Collecting Fossils & Artifacts
What are fossils?
Fossils are any life forms or indications of life naturally preserved from previous geological ages. They may include plant or animal fossils. Animal fossils may be either invertebrate or vertebrate. Invertebrate are animals without skeletal structures, such as insects, crabs, clams, and snails. Vertebrates have a skeletal structure like dinosaurs, mammals, sharks, or fish. Collecting burrows, bones, teeth, tusks, footprints, and other traces of activity from vertebrates is illegal.
What are artifacts?
Artifacts are items left from human civilizations of the past. They include arrowheads, pottery, pot shards, old bottles, pieces of equipment, and buildings. These items are part of our national heritage and researchers are still learning much from them.
Where can I collect fossils or artifacts in Alaska?

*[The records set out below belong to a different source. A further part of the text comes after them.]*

{"compound": "monoclinic Ni9Hf2Ca", "space_group": "C2/m", "method": "HSE12", "remark": "doubtful: the run may have ended in a false, metastable or unconverged electronic or spin state", "density of states within about 0.4 eV of the Fermi energy [states/eV per atom]": 0.353, "electron spin polarization in an energy window around EF [%]": -1.51, "largest local spin magnetic moment μ_spin [μB]": 0.904}
{"compound": "rhombohedral Cd2YSbO6", "space_group": "R3", "system": "substitutional P on the Sb site (P_Sb), 1/4 substitution", "method": "hybrid DFT (HSE06)", "substitution energy E_sub [eV]": -0.50}
{"compound": "rhombohedral potassium metaniobate", "space_group": "R3m", "system": "substitutional Ni on the Nb site (Ni_Nb), 11.1% Ni-doped", "method": "mBEEF", "remark": "doubtful", "total magnetic moment per cell [μB]": 1}
{"compound": "hexagonal Ni4Zr3Si2", "space_group": "P-62m", "system": "(10-10)-oriented surface, thickness t = 21.8 Å", "method": "DFT (PBEsol)", "surface energy σ [J m-2]": 2.41}
{"compound": "rhombohedral silver thioaluminate", "space_group": "R-3m", "method": "r2SCAN+D3(BJ)", "formation energy per atom [eV atom⁻¹]": -0.92}
{"compound": "Pb3S2I2", "system": "thin (110)-oriented layer, ca. 12 Å thick, in the ordered crystal's own setting, outermost Pb sites occupied by Sr", "method": "DFT (PBEsol)", "E_vac − E_CBM [eV]": 3.95}
{"compound": "tetragonal PtCo2Ti", "space_group": "P4_2/mmc", "system": "substitutional Zr on the Ti site (Zr_Ti), 1/8 substitution", "method": "DFT (PBEsol)", "density of states within about 0.4 eV of the Fermi energy [states/eV per atom]": 0.955, "electron spin polarization in an energy window around EF [%]": -41.99, "total magnetic moment per cell [μB]": 12.87, "largest local spin magnetic moment μ_spin [μB]": 1.030}
{"compound": "hexagonal Hg2U", "space_group": "P6/mmm", "method": "MACE-MPA-0 (machine-learned potential)", "average volume per atom [A^3/atom]": 23.1, "observed": "volume 23.00 Å³/atom (diffraction)"}
{"compound": "orthorhombic Ga3Co2Ti", "space_group": "Cmcm", "method": "MACE-MPA-0 (machine-learned potential)", "K0 [GPa]": 109}
{"compound": "trigonal MnAgSe2", "space_group": "P-3m1", "method": "DFT (r2SCAN)", "a-axis lattice constant [Å]": 3.819, "length of lattice vector c [Å]": 6.429}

- Bureau of Land Management lands — contact the site management for what is permitted
- National Parks — it is illegal to collect artifacts or fossils without a permit
- National Wildlife Refuges — it is illegal to collect artifacts or fossils without a permit
- Private Property — if the property owner gives permission
- State Parks — it is illegal to collect artifacts or fossils without a permit
How do I get a permit?
Permits are issued for scientific research. They are given to people with specific qualifications that include related college education and experience. Permit holders must also have a letter from a federal or state agency-approved facility accepting collected fossils or artifacts for scientific study and public display. All collected items must be placed in the facility and cannot be kept by the collector.